• EXERCISE DETAILS: From the entries below, copy out all lines holding "over".

PROVIDED RECORDS: Begin

First-principles data

cubic LiTl (Fd$\bar{3}$m, cubic) / PBEsol / volume 21.2 Å³/atom; vs observed: LiTl (Pm-3m): volume 20.07 Å³/atom (diffraction)
MgZnO2 (R3m), +2.4% biaxial strain in the (0001) plane / PBEsol / energy relative to the unstrained cell 10.16 meV/atom / mean in-plane stress, positive in tension 5.787 GPa
trigonal LaScO$_{3}$ (P3m1, trigonal) / WC / hole mass (harmonic mean over directions) 1.996 m_e
orthorhombic ordered W$_{0.5}$Mo$_{0.5}$ (Imma, orthorhombic), -2.4% uniaxial strain along [010] / WC / density of states within about 0.2 eV of the Fermi level 0.520 states/eV per atom
trigonal Sn$_{2}$Si$_{4}$C$_{5}$Ge (P3m1, trigonal) / rev-vdW-DF2 / volume 13.9 Å³/atom
TaNb2CN2 (P-6m2) / PBE / density of states within about 0.2 eV of the Fermi level 0.401 states/eV per atom
double perovskite Sr$_{2}$ZnWO$_{6}$ (P2$_{1}$/c, monoclinic), -0.75% uniaxial strain along [010] / PBEsol (remark: doubtful) / mean electron effective mass 1.88 m_e
HfSiO4 (P-6m2), +2% biaxial strain in the (10-10) plane / r2SCAN / lowest optical phonon at the zone centre (negative if imaginary) 26.95 cm⁻¹ / mean electronic relative permittivity 2.164 / long-wavelength refractive index (mean over directions) 1.471; vs observed: unstrained HfSiO4 (phase not stated): electronic permittivity 3.8
Sr3RuCoO7 (I4mm) / PBE+U / largest spin moment on one atom 2.870 μB
cubic Sr$_{2}$PbZrO$_{6}$ (Fm$\bar{3}$m, cubic) / SCAN / hole mass (harmonic mean over directions) 1.297 m_e
ZrHfMo4N6 (P-3m1), -3% uniaxial strain along [0001] / PBEsol / density of states within about 0.4 eV of the Fermi level 0.350 states/eV per atom / energy relative to the unstrained cell 19.53 meV/atom / uniaxial stress, positive in tension -19.46 GPa
orthorhombic perovskite BaTiO$_{3}$ / GW (G₀W₀@PBE) / calculated smallest direct gap 4.045 eV; vs observed: BaTiO3 (P4mm): smallest direct gap 3.05 eV (298 K, optical absorption)
rhombohedral La$_{2}$Au$_{4}$CdGe (R$\bar{3}$m, rhombohedral), +2.4% biaxial strain in the (10-10) plane, other dimensions held / PET-OMat-S (machine-learned potential) / energy relative to the unstrained cell 11.85 meV/atom / mean in-plane stress, positive in tension 3.184 GPa
rhombohedral Er$_{2}$Ta$_{3}$Mn$_{2}$Co$_{12}$ (R$\bar{3}$m, rhombohedral) / PBE / volume 14.0 Å³/atom
AsI3 (R-3), -0.8% uniaxial strain along [1-100] / rev-vdW-DF2 / mean electron effective mass 0.45 m_e
ReVS4, 2D slab / r2SCAN / ionization energy 5.78 eV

PROVIDED RECORDS: End

• RESULT:
trigonal LaScO$_{3}$ (P3m1, trigonal) / WC / hole mass (harmonic mean over directions) 1.996 m_e
HfSiO4 (P-6m2), +2% biaxial strain in the (10-10) plane / r2SCAN / lowest optical phonon at the zone centre (negative if imaginary) 26.95 cm⁻¹ / mean electronic relative permittivity 2.164 / long-wavelength refractive index (mean over directions) 1.471; vs observed: unstrained HfSiO4 (phase not stated): electronic permittivity 3.8
cubic Sr$_{2}$PbZrO$_{6}$ (Fm$\bar{3}$m, cubic) / SCAN / hole mass (harmonic mean over directions) 1.297 m_e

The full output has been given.